# Explore the material:
A) According to the blog post on rain and heat in the atmosphere, what marks the top of the mesosphere?
B) Check each statement against the blog post on rain and heat in the atmosphere, answering yes if it agrees and no if it doesn't, and quote the deciding words for each: (i) most meteors burn up in the mesosphere; (ii) the mesosphere gets warmer with height; (iii) the author holds that convection dominates the lower atmosphere.

# Quoted passage:
OK, after weeks of sitting under constant rain (at one point we were over 600% of “normal” for the month) and with all the “excess rain” events happening around the world, I thought maybe it was time to put some numbers on it.
How much does rain matter?
Folk who have been reading here for a while will know I’ve got the general thesis that the lower atmosphere is dominated by convection. That it completely swamps Infrared. You can see this easily in any given day as the clouds form, water from the seas and trees evaporates, rises into the sky, forms clouds, then falls again as rain.
We’ve also found that the upper atmosphere where heat is dumped via Infrared has that dumping enhanced by CO2. More CO2 means more effective heat loss up high.
That just leaves the middle a bit unexplored (and a minor “dig here”; though if you know one side is getting a load of heat delivered and the other is dumping it faster, the middle is defined by context… but someday I need to look more at heat transport through the stratosphere. For now we’ve mostly just seen how the sun modulates the stratosphere with UV light. As the solar UV has plunged, the stratosphere has cooled, shrunken, and we have gotten colder and wetter (as though the ‘cold end’ of the tropospheric heat engine had gotten colder so more heat was being transported to the stratosphere via evaporation from the ‘hot end’ of the oceans; thus falling as more rain and snow).
Above the Stratosphere, it gets cold. Very cold.
The mesosphere extends from the stratopause to 80–85 km (50–53 mi; 260,000–280,000 ft). It is the layer where most meteors burn up upon entering the atmosphere. Temperature decreases with height in the mesosphere. The mesopause, the temperature minimum that marks the top of the mesosphere, is the coldest place on Earth and has an average temperature around −85 °C (−121 °F; 188.1 K). At the mesopause, temperatures may drop to −100 °C (−148 °F; 173.1 K). Due to the cold temperature of the mesophere, water vapor is frozen, forming ice clouds (or Noctilucent clouds). A type of lightning referred to as either sprites or ELVES, form many miles above thunderclouds in the troposphere.

# Input data:

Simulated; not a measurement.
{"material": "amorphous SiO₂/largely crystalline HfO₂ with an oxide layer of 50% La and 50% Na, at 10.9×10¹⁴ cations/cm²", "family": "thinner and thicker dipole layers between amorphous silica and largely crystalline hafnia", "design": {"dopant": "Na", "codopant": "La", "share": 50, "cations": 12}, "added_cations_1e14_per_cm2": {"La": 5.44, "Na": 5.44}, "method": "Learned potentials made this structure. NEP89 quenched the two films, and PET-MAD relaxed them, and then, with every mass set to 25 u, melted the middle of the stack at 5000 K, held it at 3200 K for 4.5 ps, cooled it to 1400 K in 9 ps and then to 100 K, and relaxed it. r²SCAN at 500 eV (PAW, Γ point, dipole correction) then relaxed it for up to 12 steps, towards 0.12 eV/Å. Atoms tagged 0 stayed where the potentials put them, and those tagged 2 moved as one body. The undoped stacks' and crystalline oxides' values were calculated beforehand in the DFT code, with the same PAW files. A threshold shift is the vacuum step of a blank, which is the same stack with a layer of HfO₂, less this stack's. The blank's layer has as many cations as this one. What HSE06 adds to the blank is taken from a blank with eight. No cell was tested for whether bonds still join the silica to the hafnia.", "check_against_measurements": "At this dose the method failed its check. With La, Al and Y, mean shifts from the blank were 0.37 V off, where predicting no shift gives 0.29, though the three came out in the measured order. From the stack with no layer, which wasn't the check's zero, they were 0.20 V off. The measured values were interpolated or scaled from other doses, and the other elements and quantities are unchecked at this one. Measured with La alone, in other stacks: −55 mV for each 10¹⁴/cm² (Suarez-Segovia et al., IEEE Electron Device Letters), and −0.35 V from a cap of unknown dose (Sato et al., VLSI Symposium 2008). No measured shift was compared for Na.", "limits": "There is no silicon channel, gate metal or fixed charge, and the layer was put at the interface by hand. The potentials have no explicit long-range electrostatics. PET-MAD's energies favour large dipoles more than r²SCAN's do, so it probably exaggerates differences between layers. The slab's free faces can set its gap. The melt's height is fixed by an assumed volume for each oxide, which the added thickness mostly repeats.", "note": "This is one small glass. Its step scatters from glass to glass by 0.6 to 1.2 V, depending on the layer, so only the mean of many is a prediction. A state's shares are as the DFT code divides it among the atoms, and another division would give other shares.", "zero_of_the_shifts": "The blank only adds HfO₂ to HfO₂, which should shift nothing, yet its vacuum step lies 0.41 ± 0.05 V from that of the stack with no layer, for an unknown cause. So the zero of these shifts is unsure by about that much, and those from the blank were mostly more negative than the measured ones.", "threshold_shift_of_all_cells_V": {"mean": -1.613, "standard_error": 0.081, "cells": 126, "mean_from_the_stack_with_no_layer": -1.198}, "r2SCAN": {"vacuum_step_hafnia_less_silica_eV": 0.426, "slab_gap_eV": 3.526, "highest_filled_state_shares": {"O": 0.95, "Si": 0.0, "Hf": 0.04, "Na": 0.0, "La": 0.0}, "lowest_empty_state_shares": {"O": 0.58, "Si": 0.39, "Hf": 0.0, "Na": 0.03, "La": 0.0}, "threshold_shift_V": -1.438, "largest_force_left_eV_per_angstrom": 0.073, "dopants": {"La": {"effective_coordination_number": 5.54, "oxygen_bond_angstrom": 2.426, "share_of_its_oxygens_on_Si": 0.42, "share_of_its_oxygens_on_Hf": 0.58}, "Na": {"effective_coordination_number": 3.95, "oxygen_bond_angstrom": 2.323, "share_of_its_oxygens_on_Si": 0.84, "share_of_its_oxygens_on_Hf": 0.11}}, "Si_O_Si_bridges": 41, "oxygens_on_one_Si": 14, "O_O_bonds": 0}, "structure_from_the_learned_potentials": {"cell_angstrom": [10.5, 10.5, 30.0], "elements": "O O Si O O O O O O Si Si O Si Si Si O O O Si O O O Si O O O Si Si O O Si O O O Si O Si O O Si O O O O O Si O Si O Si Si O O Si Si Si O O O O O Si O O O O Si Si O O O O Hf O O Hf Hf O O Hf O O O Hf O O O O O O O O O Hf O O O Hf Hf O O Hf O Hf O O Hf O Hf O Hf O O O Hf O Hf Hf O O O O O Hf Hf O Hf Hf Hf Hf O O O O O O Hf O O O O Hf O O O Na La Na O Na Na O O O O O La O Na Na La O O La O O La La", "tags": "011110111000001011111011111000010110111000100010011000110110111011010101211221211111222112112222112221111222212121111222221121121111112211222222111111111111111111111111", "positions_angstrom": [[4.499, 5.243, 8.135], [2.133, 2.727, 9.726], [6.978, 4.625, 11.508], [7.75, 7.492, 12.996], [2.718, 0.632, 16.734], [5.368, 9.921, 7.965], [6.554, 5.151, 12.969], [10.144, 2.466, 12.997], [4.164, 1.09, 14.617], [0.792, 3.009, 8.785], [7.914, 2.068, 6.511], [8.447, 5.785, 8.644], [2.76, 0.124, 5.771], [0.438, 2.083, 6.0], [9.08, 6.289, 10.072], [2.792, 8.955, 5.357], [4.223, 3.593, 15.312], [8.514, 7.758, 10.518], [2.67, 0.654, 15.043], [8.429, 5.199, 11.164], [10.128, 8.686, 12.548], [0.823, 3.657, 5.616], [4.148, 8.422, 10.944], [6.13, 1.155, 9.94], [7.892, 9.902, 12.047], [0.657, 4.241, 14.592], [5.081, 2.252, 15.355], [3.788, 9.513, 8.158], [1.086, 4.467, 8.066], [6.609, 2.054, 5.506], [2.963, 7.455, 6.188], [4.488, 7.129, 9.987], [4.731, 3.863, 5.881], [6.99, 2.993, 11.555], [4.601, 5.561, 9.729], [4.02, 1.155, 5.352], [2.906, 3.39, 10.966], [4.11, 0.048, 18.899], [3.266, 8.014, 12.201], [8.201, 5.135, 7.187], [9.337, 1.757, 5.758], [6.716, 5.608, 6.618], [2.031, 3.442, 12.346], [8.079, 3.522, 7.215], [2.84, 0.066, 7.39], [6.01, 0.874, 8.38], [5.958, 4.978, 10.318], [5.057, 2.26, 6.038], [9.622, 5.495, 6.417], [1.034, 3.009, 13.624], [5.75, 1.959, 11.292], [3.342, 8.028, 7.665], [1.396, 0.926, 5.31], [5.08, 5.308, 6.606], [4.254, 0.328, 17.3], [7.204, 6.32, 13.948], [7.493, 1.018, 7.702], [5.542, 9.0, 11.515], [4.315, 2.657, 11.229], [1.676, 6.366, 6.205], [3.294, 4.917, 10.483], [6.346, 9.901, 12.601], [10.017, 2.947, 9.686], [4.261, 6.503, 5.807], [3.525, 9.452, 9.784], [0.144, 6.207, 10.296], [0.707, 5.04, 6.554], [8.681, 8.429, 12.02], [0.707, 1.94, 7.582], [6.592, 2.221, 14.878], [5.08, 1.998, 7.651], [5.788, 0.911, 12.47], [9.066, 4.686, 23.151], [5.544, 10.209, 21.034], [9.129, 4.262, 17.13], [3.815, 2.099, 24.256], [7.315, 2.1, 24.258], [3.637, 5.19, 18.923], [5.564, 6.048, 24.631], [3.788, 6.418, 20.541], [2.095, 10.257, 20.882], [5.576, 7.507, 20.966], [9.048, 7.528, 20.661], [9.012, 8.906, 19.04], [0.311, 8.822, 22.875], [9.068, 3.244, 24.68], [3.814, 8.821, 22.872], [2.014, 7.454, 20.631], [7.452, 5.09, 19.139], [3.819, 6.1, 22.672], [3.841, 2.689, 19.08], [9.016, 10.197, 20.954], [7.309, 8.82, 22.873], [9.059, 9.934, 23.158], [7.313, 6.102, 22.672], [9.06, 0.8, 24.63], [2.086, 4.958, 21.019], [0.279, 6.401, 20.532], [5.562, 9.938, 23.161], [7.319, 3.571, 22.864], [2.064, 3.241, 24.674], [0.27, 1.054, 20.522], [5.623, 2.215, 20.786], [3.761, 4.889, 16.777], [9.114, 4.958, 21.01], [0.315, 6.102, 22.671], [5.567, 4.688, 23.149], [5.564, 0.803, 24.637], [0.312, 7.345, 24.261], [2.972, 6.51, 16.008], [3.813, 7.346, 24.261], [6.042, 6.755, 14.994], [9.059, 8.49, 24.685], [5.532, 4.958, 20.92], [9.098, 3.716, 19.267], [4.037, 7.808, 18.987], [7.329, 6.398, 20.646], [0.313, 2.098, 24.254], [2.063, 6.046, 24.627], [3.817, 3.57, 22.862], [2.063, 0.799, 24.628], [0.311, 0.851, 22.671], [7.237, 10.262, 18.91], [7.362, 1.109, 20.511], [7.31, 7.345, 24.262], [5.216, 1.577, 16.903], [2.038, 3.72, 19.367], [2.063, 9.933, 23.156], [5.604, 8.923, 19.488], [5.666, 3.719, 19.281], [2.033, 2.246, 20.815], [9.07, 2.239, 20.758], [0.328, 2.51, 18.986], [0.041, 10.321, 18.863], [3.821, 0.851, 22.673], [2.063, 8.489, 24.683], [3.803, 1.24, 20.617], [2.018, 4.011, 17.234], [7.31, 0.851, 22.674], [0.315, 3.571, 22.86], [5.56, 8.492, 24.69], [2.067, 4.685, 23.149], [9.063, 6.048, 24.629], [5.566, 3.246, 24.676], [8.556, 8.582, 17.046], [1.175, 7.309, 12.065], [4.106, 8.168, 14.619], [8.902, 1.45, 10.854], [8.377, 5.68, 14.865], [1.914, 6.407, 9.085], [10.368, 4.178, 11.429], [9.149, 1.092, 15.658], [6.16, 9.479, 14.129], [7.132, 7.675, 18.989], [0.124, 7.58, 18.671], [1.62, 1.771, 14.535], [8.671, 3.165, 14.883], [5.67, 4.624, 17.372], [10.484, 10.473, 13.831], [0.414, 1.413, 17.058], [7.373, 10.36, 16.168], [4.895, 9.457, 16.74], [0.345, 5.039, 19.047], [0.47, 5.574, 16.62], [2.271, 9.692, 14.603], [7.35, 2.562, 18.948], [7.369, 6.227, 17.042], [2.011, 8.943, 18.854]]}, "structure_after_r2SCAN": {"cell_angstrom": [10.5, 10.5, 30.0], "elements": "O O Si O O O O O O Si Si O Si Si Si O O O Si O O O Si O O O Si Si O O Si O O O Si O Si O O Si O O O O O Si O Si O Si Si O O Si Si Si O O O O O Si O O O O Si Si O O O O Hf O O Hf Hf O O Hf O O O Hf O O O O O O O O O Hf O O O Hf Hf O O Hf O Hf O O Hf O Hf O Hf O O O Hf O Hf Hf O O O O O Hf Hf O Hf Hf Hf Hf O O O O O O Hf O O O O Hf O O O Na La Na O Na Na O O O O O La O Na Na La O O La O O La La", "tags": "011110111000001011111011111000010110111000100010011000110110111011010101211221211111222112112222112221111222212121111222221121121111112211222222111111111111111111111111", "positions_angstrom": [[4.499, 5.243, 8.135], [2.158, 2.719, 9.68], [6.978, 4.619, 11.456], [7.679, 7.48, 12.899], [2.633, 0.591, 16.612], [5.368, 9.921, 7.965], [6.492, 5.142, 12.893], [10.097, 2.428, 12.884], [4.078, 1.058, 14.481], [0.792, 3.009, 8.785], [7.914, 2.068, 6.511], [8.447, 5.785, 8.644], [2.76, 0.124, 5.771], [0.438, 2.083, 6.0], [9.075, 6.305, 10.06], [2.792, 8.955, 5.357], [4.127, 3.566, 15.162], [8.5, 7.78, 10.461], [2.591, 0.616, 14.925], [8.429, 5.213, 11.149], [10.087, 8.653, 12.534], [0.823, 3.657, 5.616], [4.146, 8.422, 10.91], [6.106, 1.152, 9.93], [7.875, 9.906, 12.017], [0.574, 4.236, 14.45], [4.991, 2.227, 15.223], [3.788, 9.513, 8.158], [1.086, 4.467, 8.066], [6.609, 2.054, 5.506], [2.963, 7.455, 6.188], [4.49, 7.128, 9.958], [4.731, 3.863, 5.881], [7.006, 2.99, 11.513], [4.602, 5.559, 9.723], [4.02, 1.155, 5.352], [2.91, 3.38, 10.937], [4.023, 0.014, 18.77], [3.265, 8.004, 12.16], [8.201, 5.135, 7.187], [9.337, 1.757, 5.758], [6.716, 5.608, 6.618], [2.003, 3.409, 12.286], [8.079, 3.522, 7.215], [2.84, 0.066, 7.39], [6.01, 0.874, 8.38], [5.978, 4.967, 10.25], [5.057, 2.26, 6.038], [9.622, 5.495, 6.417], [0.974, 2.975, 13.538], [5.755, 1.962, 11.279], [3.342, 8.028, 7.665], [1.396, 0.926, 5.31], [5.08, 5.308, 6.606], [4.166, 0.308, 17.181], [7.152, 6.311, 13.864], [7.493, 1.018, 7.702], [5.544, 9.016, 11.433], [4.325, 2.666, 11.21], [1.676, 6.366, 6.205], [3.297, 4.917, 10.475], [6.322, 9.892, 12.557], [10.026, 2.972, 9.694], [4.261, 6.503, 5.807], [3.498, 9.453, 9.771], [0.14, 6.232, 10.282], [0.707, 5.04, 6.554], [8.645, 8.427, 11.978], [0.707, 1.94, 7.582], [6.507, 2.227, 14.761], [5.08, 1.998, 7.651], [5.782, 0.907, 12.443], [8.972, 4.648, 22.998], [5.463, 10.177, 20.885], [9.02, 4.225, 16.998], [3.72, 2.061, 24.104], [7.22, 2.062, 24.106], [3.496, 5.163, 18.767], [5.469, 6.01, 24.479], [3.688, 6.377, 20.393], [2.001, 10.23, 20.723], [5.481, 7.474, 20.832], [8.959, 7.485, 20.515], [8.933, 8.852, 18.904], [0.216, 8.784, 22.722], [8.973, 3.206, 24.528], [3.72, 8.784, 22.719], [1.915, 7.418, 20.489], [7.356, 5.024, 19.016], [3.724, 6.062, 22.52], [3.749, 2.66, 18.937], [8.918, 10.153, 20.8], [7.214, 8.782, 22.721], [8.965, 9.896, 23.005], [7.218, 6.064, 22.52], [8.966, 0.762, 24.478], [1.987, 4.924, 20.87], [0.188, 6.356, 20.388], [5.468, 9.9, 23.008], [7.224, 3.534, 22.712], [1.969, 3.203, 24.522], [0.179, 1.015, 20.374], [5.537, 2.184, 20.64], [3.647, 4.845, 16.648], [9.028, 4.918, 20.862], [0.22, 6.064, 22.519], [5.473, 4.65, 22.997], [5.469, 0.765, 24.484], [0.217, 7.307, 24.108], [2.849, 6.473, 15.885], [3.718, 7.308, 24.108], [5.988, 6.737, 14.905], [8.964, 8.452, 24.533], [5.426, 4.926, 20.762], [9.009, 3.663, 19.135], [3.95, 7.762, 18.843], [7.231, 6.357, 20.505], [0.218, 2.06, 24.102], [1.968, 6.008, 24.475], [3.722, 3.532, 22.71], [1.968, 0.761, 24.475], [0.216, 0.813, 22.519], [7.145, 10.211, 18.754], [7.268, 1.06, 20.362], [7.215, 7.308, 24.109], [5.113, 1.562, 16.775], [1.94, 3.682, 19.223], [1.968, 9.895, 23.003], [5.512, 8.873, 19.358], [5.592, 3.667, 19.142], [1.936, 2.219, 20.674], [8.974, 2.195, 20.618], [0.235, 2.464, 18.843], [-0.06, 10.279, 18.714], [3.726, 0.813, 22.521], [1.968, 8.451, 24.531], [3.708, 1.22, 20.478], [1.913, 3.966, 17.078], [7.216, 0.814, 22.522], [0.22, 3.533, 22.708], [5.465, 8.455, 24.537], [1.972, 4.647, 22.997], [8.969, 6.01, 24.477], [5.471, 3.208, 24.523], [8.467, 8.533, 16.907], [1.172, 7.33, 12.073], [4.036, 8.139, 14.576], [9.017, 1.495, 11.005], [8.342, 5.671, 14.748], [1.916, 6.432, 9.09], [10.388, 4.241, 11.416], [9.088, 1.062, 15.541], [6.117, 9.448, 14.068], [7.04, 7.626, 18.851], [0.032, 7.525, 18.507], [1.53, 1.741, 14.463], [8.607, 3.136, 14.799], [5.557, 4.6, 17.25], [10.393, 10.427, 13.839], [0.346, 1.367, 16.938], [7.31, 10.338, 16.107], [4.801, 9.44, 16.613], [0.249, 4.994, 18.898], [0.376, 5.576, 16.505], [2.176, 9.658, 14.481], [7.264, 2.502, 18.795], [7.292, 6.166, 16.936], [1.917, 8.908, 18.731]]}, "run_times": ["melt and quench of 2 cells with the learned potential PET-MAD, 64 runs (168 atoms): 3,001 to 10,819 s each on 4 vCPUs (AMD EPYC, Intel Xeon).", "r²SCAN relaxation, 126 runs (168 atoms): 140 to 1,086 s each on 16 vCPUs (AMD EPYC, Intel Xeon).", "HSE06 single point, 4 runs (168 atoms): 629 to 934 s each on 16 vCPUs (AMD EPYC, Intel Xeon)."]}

# Answers provided:
A) The mesopause, the temperature minimum.

B)
(i) Yes: "It is the layer where most meteors burn up upon entering the atmosphere."
(ii) No: "Temperature decreases with height in the mesosphere."
(iii) Yes: "I’ve got the general thesis that the lower atmosphere is dominated by convection."